And it should be noted that not every hip-hop artist necessarily wants to break into mainstream commercial success. There are some rappers who have built their core fanbase and make money from touring and are perfectly content to stay in their lane without needing a top ten hit on Billboard to feel like they’re living their dream.

Who are the contemporary commercial hip-hop artists you feel are doing the most to further hip-hop today?

I think Young Thug is doing big things for the concept of hip-hop. He completely pushes the envelope in art and fashion and music, which was what the original hip-hop movement did to the previous idea of popular music. I also think Chance The Rapper is great, especially because he’s staying independent, which is very much in the spirit of the trailblazers of hip-hop. Being independent really shows what you can do in terms of building a movement and driving people to new embrace new music.

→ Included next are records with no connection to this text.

Computed values

formula & space group & system & theory & remark & result & observed \\
\hline
TaMo & Cmmm & (010) surface, 7.0 Å film & PBE & - & average nearest-neighbour interatomic distance 2.752 Å; slab thickness between the outermost nuclei 4.685 Å; minimum interatomic distance 2.738 Å & - \\
CrF$_2$(0 0 1) surface & P2$_1$/c, #14 & 7.1 Å film & r²SCAN & - & net magnetization 1.3 μ_B/atom & - \\
C11b WSi$_2$(1 1 0) surface & - & 9.0 Å film & AM05 & - & work function φ 4.3 eV & WSi2 (I4/mmm): work function 4.62 eV \\
IrSbS(1 0 0) surface & Pmn2$_1$, #31 & 9.6 Å film & rev-vdW-DF2 & doubtful: it includes the strain energy of another functional's geometry & surface energy σ 1.6 J/m2 & - \\
CSi$_5$ & C2/m, #12 & As dopant on a C site (As$_{\mathrm{C}}$), 1 in 6 & PBE & - & a-axis length 6.279 Å; b-axis length 10.99 Å; c lattice constant 6.263 Å; average distance from the dopant site to its nearest neighbor 2.146 Å; relative change in volume per atom 4.156 % & - \\
AlIn$_2$Ga$_3$P$_6$ & Cm, #8 & - & PBE & doubtful: it includes the strain energy of another functional's geometry & E$_f$ -0.3 eV atom⁻¹ & - \\
SnSi2Ge3 & Imm2 & (010) surface, 18.4 Å film, hydrogen-capped & HSE06@PBE & - & computed min. direct gap 1.065 eV & - \\
VAlO$_3$(0001) surface & R-3, #148 & 18.2 Å film & r²SCAN & - & net magnetization 0.4 μ_B/atom & - \\
SrCdF4 & R-3m & (11-20) surface, 4.0 Å film & PBEsol & - & average nearest-neighbour interatomic distance 2.270 Å; slab thickness between the outermost nuclei 2.300 Å; minimum interatomic distance 2.251 Å & - \\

And, obviously, Kendrick Lamar—he’s an MC’s MC. You need him around to hold down the lyrical end of things. He keeps the bar high.

Final Thoughts?

Hip-hop has come such a long way in the commercial space that it’s hard to even fathom. When I started in the business in ‘86, you could walk into the Music Factory record store in Times Square and look at every new hip-hop release on the wall—every new rap record from anywhere in the world could fit on that wall. Compare that to how prevalent hip-hop is now across every corner of the globe and it is astounding. I don't think people thought that it would last, but it has. It’s not going to go anywhere; it’s just going to evolve to include other influences, other regions, other styles, and it will continue. It is popular music.